I have been tasked to write my own median function in R, without using the built-in median function. If the numbers are odd; calculate the two middle values, as is usual concerning the median value. Something i probably could do in Java, but I struggle with some of the syntax in

R Code:

list1 <- c(7, 24, 9, 42, 12, 88, 91, 131, 47, 71)

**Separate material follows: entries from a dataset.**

Computed values

We ran PBEsol on C1 Rh1 Ti2(11-20) in R-3m (5.9 Å thick) and found that its density of states within about 0.2 eV of the Fermi level is 0.615 states/eV per atom.

We ran r2SCAN on Si4 Ta3 Zr2(010) in P2_1/c (6.8 Å thick) and found that its density of states within about 0.2 eV of the Fermi level is 0.628 states/eV per atom.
gas-phase EI fragmentation WHF2 + e⁻ → [WHF]⁺ + F + 2e⁻ by CCSD(T)//ωB97X-D3(BJ) (remark: not checked against measurements; a ground state's spin is unsure) → thermodynamic threshold energy at 0 K 14.14 eV
gas-phase dissociative electron attachment e⁻ + SnH2(iPr) → SnH2 + iPr⁻ by CCSD(T)//ωB97X-D3(BJ) (remark: not checked against measurements) → thermodynamic threshold energy at 0 K 1.66 eV
gas-phase dissociative ionization e⁻ + CH2C≡CH → C2H⁺ + CH2 + 2 e⁻, parent molecule: propargyl radical by CCSD(T)//ωB97X-D3(BJ) (remark: not checked against measurements) → thermodynamic threshold energy at 0 K 17.78 eV
formation of the FeBr(CO)⁺/Br⁻ ion pair in electron collisions with free FeBr2(CO) molecules by PBE0-D3(BJ)//ωB97X-D3(BJ) (remark: not checked against measurements) → thermodynamic threshold energy at 0 K 7.85 eV
gas-phase dissociative ionization e⁻ + SnMe2(OMe) → SnMe2 + OCH3⁺ (rearranged) + 2 e⁻ by B2GP-PLYP-D3(BJ)//ωB97X-D3(BJ) (remark: not checked against measurements) → thermodynamic threshold energy at 0 K 9.41 eV
gas-phase dissociative electron attachment e⁻ + GaMe(SMe) → Ga(SMe)⁻ + CH3 by r2SCAN-D4//ωB97X-D3(BJ) (remark: not checked against measurements) → thermodynamic threshold energy at 0 K 0.75 eV
the gas-phase dissociative ionization e⁻ + BaS → Ba⁺ + S + 2 e⁻ by ωB97M-V//ωB97X-D3(BJ) (remark: not checked against measurements) → thermodynamic threshold energy at 0 K 9.55 eV
gas-phase EI fragmentation CHBrI2 + e⁻ → [CHI2]⁺ + Br + 2e⁻ by ωB97M-V//ωB97X-D3(BJ) → thermodynamic threshold energy at 0 K 10.26 eV
gas-phase dissociative electron attachment e⁻ + GaMeI → GaI⁻ + CH3 by PBE0-D3(BJ)//ωB97X-D3(BJ) (remark: not checked against measurements) → thermodynamic threshold energy at 0 K 0.43 eV
dissociative (e,2e) reaction of gas-phase TaF4(OH) leading to neutral TaF3(OH) and the F⁺ ion by PBE0-D3(BJ)//ωB97X-D3(BJ) (remark: not checked against measurements) → thermodynamic threshold energy at 0 K 23.33 eV
the gas-phase dissociative electron attachment e⁻ + PHBr → PBr + H⁻ by B2GP-PLYP-D3(BJ)//ωB97X-D3(BJ) (remark: not checked against measurements) → thermodynamic threshold energy at 0 K 2.45 eV
gas-phase dissociative ionization e⁻ + guan → CH3CHNC(N(CH3)2)NCH(CH3)2⁺ + CH3 + 2 e⁻, parent molecule: the neutral radical of the N,N'-diisopropyl-2-dimethylamidoguanidinato ligand by PBE0-D3(BJ)//ωB97X-D3(BJ) (remark: not checked against measurements) → thermodynamic threshold energy at 0 K 8.10 eV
First-principles data

At the PBEsol on r2SCAN geometries level, cobalt diffusion by exchange with a vacancy in RuAl (Pm-3m) (substitutional on the Ru site, paired with V_Ru) (remark: the same calculation in r2SCAN missed its lab check; an upper bound) shows a diffusion activation energy at constant vacancy concentration of 2.34 eV.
When SnPbSe2 [P4/nmm] is calculated with DFT (PBEsol) (remark: without LO-TO splitting), the highest Γ-point phonon frequency is 131 cm-1.
We ran LDA+SOC on B2 ruthenium aluminide [Pm-3m] and found that its density of states within about 0.2 eV of the Fermi energy is 0.794 states/eV per atom and its avg. Fermi velocity vF is 5.451 10⁵ m/s.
First-principles data

Y3Sc5N8 in Pm, neutral Y-on-Sc antisite defect (site 3 of 5), periodic cell with 32 atoms by HSE06 => calculated largest energy gap near the Fermi level 0.893 eV, calculated HOMO-LUMO gap 0.893 eV
YSc4InN6 in P3m1, Cd dopant on a Sc site (site 3 of 4), 1 out of 12 by r2SCAN+SOC => calculated largest energy gap near the Fermi level 1.324 eV, calculated HOMO-LUMO gap 0.000 eV
CaGeO3 wollastonite in P-1, Pt substituting for Ge (site 2 of 3), 1 in 6 by GW (G₀W₀@r2SCAN) (remark: doubtful) => calculated largest energy gap near the Fermi level 2.537 eV
2H-SnS2 in P-3m1 by optB86b-vdW => calculated largest energy gap near the Fermi level 1.227 eV, calculated HOMO-LUMO gap 1.227 eV; vs expt.: band gap 2.2 eV (n-type)
rhombohedral perovskite BiAlO3 by LDA => calculated largest energy gap near the Fermi level 2.862 eV, calculated HOMO-LUMO gap 2.862 eV
Ga2Al3P5 in I-4m2 by M11 => calculated largest energy gap near the Fermi level 6.998 eV, calculated HOMO-LUMO gap 6.998 eV
TeSe2 in C2, neutral native Te interstitial, periodic cell with 24 atoms by HSE06+D3(BJ) => calculated largest energy gap near the Fermi level 0.910 eV, calculated HOMO-LUMO gap 0.910 eV
MgCd3Zn2O6 in R3, neutral O vacancy (site 1 of 4), 24-atom cell by r2SCAN => calculated largest energy gap near the Fermi level 0.894 eV, calculated HOMO-LUMO gap 0.894 eV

Compound; Symmetry; Case; Theory; Remark; Result
SnAgLi₂; F-43m; -; r²SCAN with spin–orbit coupling; not checked against measurements; "SF, summed over both spins 24.7 Å⁻²; mean Fermi velocity vF 10.6 ×10⁵ m/s; g(EF), electronic density of states per atom at the Fermi level 0.260 states/(eV atom)"
disilicon dinitride oxide; Cmc2₁; H–P complex (Hᵢ–P_{Si}), charge +1, spin 1/2, about C1 symmetry, nucleus: Si with 1 O at 1.61 Å and 3 N at 1.71 to 1.78 Å, 2.88 Å from the atom with the most spin; DD-PBE0 on HSE06 geometries; this charge is never the stable one; N↑ − N↓ in the atom's Voronoi cell -0.001 electrons
Al2Ti; Cmmm; Al vacancy, the 2b Al site, with the a axis shorter than b; r²SCAN + defect scattering theory; not checked against measurements; "orientationally averaged specific residual resistivity (dilute limit) 21.0 μΩ cm per at.%; dρ_0,a/dc (c → 0) 14.5 μΩ cm per at.%; Δρ0,b/c in the dilute limit 20.1 μΩ cm per at.%; out-of-plane (c-axis) residual resistivity per at.%, dilute limit 28.4 μΩ cm per at.%"
alpha-aluminium oxide; R-3c; Fe at the Al position (Fe_{Al}), charge -2, spin 3/2, about C3 symmetry, nucleus: O with 3 Al at 1.77 to 1.87 Å and 1 Fe at 2.02 Å, 2.02 Å from the atom with the most spin, mean of 3 alike; PBEsol on HSE06 geometries; -; "isotropic ¹⁷O HFCC -6.72 MHz; b(¹⁷O) in A∥ = a + 2b -1.71 MHz; oxygen-17 quadrupole coupling constant (QCC) 1.83 MHz; N↑ − N↓ in the atom's Voronoi cell 0.034 electrons"
polar Pca2₁ phase of HfO₂ with 6.25 cat.% Si; -; (001) film, -1% biaxial strain, Hf₃₀Si₂O₆₄ SQS cell, homogeneous polarization switching with polar and spacer layers interchanged; DFT-PBEsol; "the same calculation in r2SCAN+rVV10 missed its lab check; real films switch at far lower fields"; "intrinsic coercive field from the maximum slope of the switching path, forward 9.7 MV/cm; intrinsic coercive field from max. dE/dP along the path, backward switching 10.2 MV/cm"
copper; Fm-3m; Mo solute atom at the (111) surface, molybdenum coverage of one atom per 7.6 Å of step, on unreconstructed vicinal (332) with terraces of width 11.7 Å and close-packed B steps exposing triangular microfacets; RPBE on rescaled PBEsol geometries; "not checked against measurements; relaxed with another moment than this method's"; "step-edge binding energy Eb (most favourable terrace site to most favourable step site, positive for attraction to the step) 0.35 eV; change in step energy per unit length on moving Mo from the terrace to the step -44 meV/Å; dilute-limit Boltzmann estimate of log10(best step site occupancy/best terrace site occupancy) at 25 °C 5.9; dilute-limit Boltzmann estimate of log10(best step site occupancy/best terrace site occupancy) at 200 °C 3.7; dilute-limit Boltzmann estimate of log10(best step site occupancy/best terrace site occupancy) at 400 °C 2.6"
F on O's site in amorphous InGaZnO4 of low density (4.75 g/cm³); -; at an O site originally bonded to Ga at 1.82 Å, In at 2.07 Å, In at 2.17 Å; DD-PBE0; "a learned potential made the glass; not checked against measurements; one site in one model"; "reaction energy ΔE for V_O (charge 0) + ½F₂ → filled site (charge +1) with EF at the conduction band minimum (negative if favourable) -3.35 eV; reaction energy ΔE for V_O (charge +2) + ½F₂ → filled site (charge +1) with EF at the conduction band minimum (negative if favourable) -6.67 eV"
clean Si₀.₇₅Ge₀.₂₅(001)-(2×1) surface, pseudomorphically strained to Si (−1.0% strain); -; reaction SiH3CH3(g) → SiH2CH3* + H* (dissociative adsorption) at the two atoms of one dimer (bare Si and bare Si), 2.36 nm² surface cell; r²SCAN+rVV10; one random arrangement of the alloy; "formed Si-Si bond length in the final state (FS) 2.34 Å; r(H-Si), bond formed, in the product geometry 1.49 Å"
cubic Y2O3; Ia-3; Pt on Y's site, on the 24d site with 6 O neighbours at a mean 2.28 Å; DFT (r2SCAN); -; "net atomic charge of Pt from Bader analysis, defect charge state +3 1.92 e; net atomic charge of Pt from Bader analysis, defect charge state +2 1.74 e; net atomic charge of Pt from Bader analysis, defect charge state +1 1.52 e; net atomic charge of Pt from Bader analysis, defect charge state 0 1.18 e; net atomic charge of Pt from Bader analysis, defect charge state -1 0.73 e; net atomic charge of Pt from Bader analysis, defect charge state -3 -0.21 e"
near-surface outward diffusion of atomic C in the Al-terminated RuAl(100) slab; -; 1.4 C atoms/nm², from the lowest-energy site at a depth of 2.15–4.3 Å to the lowest-energy site within 2.15 Å below the surface; BEEF-vdW + harmonic transition-state theory on rescaled rev-vdW-DF2 geometries and vibrations; not checked against measurements; "log10 of the rate coefficient in 1/s at 200 °C -8.6; log10 of the rate coefficient in 1/s at 300 °C -4.8; log10 of the rate coefficient in 1/s at 400 °C -2.1"
free-standing (011) slab of polar orthorhombic (Pca21) Hf₀.₅Zr₀.₅O₂ with 4 cation layers; -; [001] polar axis, Hf and Zr on alternating atomic planes, pristine surfaces; r²SCAN+rVV10; "not checked against measurements; it may have no barrier to the lower form; only metastable"; "distance between cation planes 1 and 2, counting from the positively polarised side 1.609 Å; distance between cation planes 2 and 3, counting from the positively polarised side 2.016 Å; distance between cation planes 3 and 4, counting from the positively polarised side 1.468 Å"
bare NiAl (110) substrate; -; I atom (bonded to Ni and Al of the surface) of reacted SiI4 (split into Si (on Al and Ni) and 4 × I (on Al and Ni)), adsorbate coverage of 1.08 per nm²; PBEsol ΔSCF on r²SCAN+rVV10 geometries; "not checked against measurements; other products may be lower"; I 3d5/2 XPS chemical shift referenced to I bonded to Si in the free SiI₄ molecule after addition of the adsorbate-free surface's work function -2.36 eV
amorphous SiO₂ dried to 1.4 free OH per nm², with strained Si atoms exposed; -; reaction B2H6 → B2H5* + H* (in which further bonds part too, opening one of the surface's Si-O bonds), 1.45 nm² supercell; ωB97M-V//r²SCAN+rVV10; "r2SCAN+rVV10 missed its lab check on barriers; one patch of a glass that a learned potential made; the slab has a lower form"; "ETS − EIS, with the adsorbed state as initial state (IS) 0.71 eV; transition-state level, with the zero of energy at the separated reactants 0.30 eV"
gas-phase dissociative electron attachment e⁻ + TiCp(NMe2)3 → Ti(NMe2)3 + Cp⁻; -; -; PBE0-D3(BJ)//ωB97X-D3(BJ); not checked against measurements; thermodynamic threshold energy at 0 K 1.53 eV
reaction NO* → N* + O* on Ni/Si-terminated NiSi(010) (axes b < a < c); -; -; r²SCAN+rVV10//rev-vdW-DF2; not checked against measurements; surface reaction energy ΔE, each adsorbate in its own cell -3.25 eV
the gas-phase ion-pair formation e⁻ + NiCl2(SMe2) → NiCl(SMe2)⁺ + Cl⁻ + e⁻; -; -; r²SCAN-D4//ωB97X-D3(BJ); "not checked against measurements; an electronic state is unsure"; thermodynamic threshold energy at 0 K 7.41 eV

- the transition state of the gas-phase ligand exchange WF6 + BH3 → WHF5 + BH2F, singlet path, step 1 of 2: ωB97X-D3(BJ) B-F distance (bond that the reaction forms) 1.87 Å, B-F Mayer bond order (bond that the reaction forms) 0.27
- intermediate in the aqueous cleavage of the B-F bond of [B(OH)2F-F]⁻ by water, 3 further explicit waters, in pure water, dissociative path; at this point: with the bond broken and nothing in its place: B3LYP-D4/C-PCM B-F distance (bond to the leaving group) 3.442 Å
- gaseous BFBr⁻, singlet, anion of: bromofluoroboron: ωB97X-D3(BJ) B-F distance 1.315 Å, B-Br distance 2.510 Å, Br-B-F angle 98 degrees
- first intermediate in the aqueous cleavage of the B-F bond of [B(OH)3-F]⁻ by water (helped by HF), 3 further explicit waters, etchant at 1 mol/L, dissociative path; at this point: with the bond broken and nothing in its place: B3LYP-D4/C-PCM B-F distance (bond to the leaving group) 4.758 Å
- gaseous BFBr⁺, singlet, cation of: bromofluoroboron: ωB97X-D3(BJ) B-F distance 1.237 Å, B-Br distance 1.757 Å, Br-B-F angle 180 degrees
- gaseous [BF3]2: PBE0-D3(BJ) B-F distance (centre to ligand) 1.309 Å, intrinsic atomic orbital charge on the central B 1.06 e, Bader charge on the central B 2.48 e, distance between the two central atoms 3.460 Å
- intermediate in the aqueous cleavage of the B-F bond of [B(OH)3-F]⁻ by water, 3 further explicit waters, in pure water, dissociative path; at this point: with the bond broken and nothing in its place: B3LYP-D4/C-PCM B-F distance (bond to the leaving group) 3.415 Å
- aqueous [B(OH)3-F]⁻, reactant, before attack at the bond written as a dash: B3LYP-D4/C-PCM B-F distance (bond to the leaving group) 1.479 Å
Cu₃SiTe₄ in I-42m by GGA-PBEsol → unit-cell parameter a 5.839 Å, lattice parameter c 11.76 Å, D_calc 6.037 g/cm3, mean NN distance 2.527 Å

sorted=list1[order(list1)]
sorted
n = length(sorted)
n
if(n%2==0) # problem here, implementing mod() and the rest of logic.

Answer 1

A short function that does the trick:

my_median <- function(x){
   # Order Vector ascending
   x <- sort(x)
   # For even lenght average the value of the surrounding numbers
   if((length(x) %% 2) == 0){
    return((x[length(x)/2] + x[length(x)/2 + 1]) / 2)
   }
   # For uneven lenght just take the value thats right in the center
   else{
     return(x[(length(x)/2) + 0.5])
   }
}

Check to see if it returns desired outcomes:

my_median(list1) 
44.5
median(list1)
44.5
#
list2 <- c(1,4,5,90,18)
my_median(list2)
5
median(list2)
5

Answer 2

You don't need to test for evenness, you can just create a sequence from half the length plus one, using floor and ceiling as appriopriate:

x <- rnorm(100)
y <- rnorm(101)

my_median <- function(x)
{
mid <- seq(floor((length(x)+1)/2),ceiling((length(x)+1)/2))
mean(sort(x)[mid])
}

my_median(x)
[1] 0.1682606
median(x)
[1] 0.1682606
my_median(y)
[1] 0.2473015
median(y)
[1] 0.2473015

Answer 3

Here is a self-written function mymedian:

mymedian <- function(lst) {
  n <- length(lst)
  s <- sort(lst)
  ifelse(n%%2==1,s[(n+1)/2],mean(s[n/2+0:1]))
}

Example

list1 <- c(7, 24, 9, 42, 12, 88, 91, 131, 47, 71)
list2 <- c(7, 24, 9, 42, 12, 88, 91, 131, 47)
mymedian(list1)
mymedian(list2)

such that

> mymedian(list1)
[1] 44.5

> mymedian(list2)
[1] 42

Answer 4

I believe this should get you the median you're looking for:

homemade_median <- function(vec){
  sorted <- sort(vec)
  n <- length(sorted)
  if(n %% 2 == 0){
    mid <- sorted[c(floor(n/2),floor(n/2)+1)]
    med <- sum(mid)/2
  } else {
    med <- sorted[ceiling(n/2)]
  }
  med
}

homemade_median(list1)
median(list1) # for comparison